Monday, Oct. 20, 1980
Giving Muslims a Lift
With their Muslim brothers embroiled in the Iran-Iraq war, 4,700 Israeli Arabs feared that they would not be able to make the hajj, the annual pilgrimage to the Holy City of Mecca. Day after day they waited for buses to meet them at the Allenby Bridge spanning the Jordan River, the boundary between Jordan and the Israeli-occupied West Bank, to begin their 18-hour overland journey to the holy sites in Saudi Arabia. Finally, on the tenth day of their vigil, the first of 125 dusty vehicles rolled into view. War or no war, the hajj would go on.
The Israeli Arabs' pilgrimage was a small but stunning triumph over the dislocations of war and the sectarian antagonisms of the Middle East. To begin with, the buses were supplied by Israel's implacable foe Iran, which must have needed the vehicles for the war effort back home. Forced to bypass Iraq, which provides the most direct route to Jordan, the drivers headed north to Turkey. There they were delayed for a week because the border was closed. Finally allowed to pass through Turkey, they were held up for four more days by the Syrians. As Iranians in a hostile Arab world, the drivers were probably lucky to have reached the Allenby Bridge at all, much less in two weeks. Said Benjamin Gur-Arieh, Prime Minister Menachem Begin's adviser on Arab affairs: "I'm not sure I would have driven those buses through Jordan. Maybe the [pro-Iraqi] Jordanians would have confiscated the buses and turned the drivers into soldiers."
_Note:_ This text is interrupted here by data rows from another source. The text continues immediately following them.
hexagonal WC(101̄0)/rhombohedral NaHF₂(112̄0); ML-r²SCAN+rVV10 with HSE06 band edges (remark: this method failed a lab check); n-type SBH 4.81 eV
Hf3N (Pnma), (210) surface; ML-DFT-r2SCAN; workfunction 3.83 eV
InSbSe₄ (I4̄); ML-r²SCAN+rVV10; lattice contribution to the thermal conductivity at 300 K (directional average, single isotope per element, r2SCAN + BTE) 1.79 W/m-K
WO(PO₄) (Pnna); ML-r²SCAN+U+rVV10; E_form -2.31 eV per atom
Li₂O(111)–Pt(111) interface; ML-r²SCAN+rVV10 with HSE06 band edges; n-type SBH 5.45 eV
Bi₂GeS₅ (C2/c); ML-r²SCAN+rVV10; estimated band gap 1.69 eV
Sr2Al2Ag7Pd5Se16 (P-42m); ML-DFT-r2SCAN; estimated band gap 0.00 eV
amorphous B0.6Ga0.4O1.5 on 4H-SiC; ML-r²SCAN with hybrid band edges (remark: a learned potential made the glass; this method failed a lab check); ΔE_c (B₀.₆Ga₀.₄O₁.₅ relative to 4H-SiC) 0.98 eV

Task: estimate the ML-DFT (r2SCAN) result for the (101) surface of TiWC2 [I41/amd].
Answer: surface energy 2.30 J/m²

Q: What does ML-DFT (r2SCAN) give for the (001) surface plane of LaYPd4Si4 [P4mm]?
A: The surface energy is 1.55 J/m².

Task: estimate the ML-DFT (r2SCAN) result for the (210) surface of Cu2As [Fm-3m].
Answer: surface energy 0.82 J/m²

Q: What does ML-DFT (PBEsol) give for the (100) surface plane of ZrWV [Imma]?
A: The surface energy is 2.76 J/m².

No other Muslim country was willing to supply transportation for the Israeli faithful, who until 1978 were not allowed to make the hajj because they were citizens of the Jewish state. "The Iranians want to give the impression that they are the patrons of all Islam," said Gur-Arieh. Indeed, the pilgrims expressed profound gratitude to the Ayatullah Ruhollah Khomeini for his religious diplomacy, despite the fact that he is a leader of the Shi'ite branch of Islam while the Israeli Arabs are rival Sunnis. "Even if they cut my throat," said one pilgrim, "I'm for Khomeini."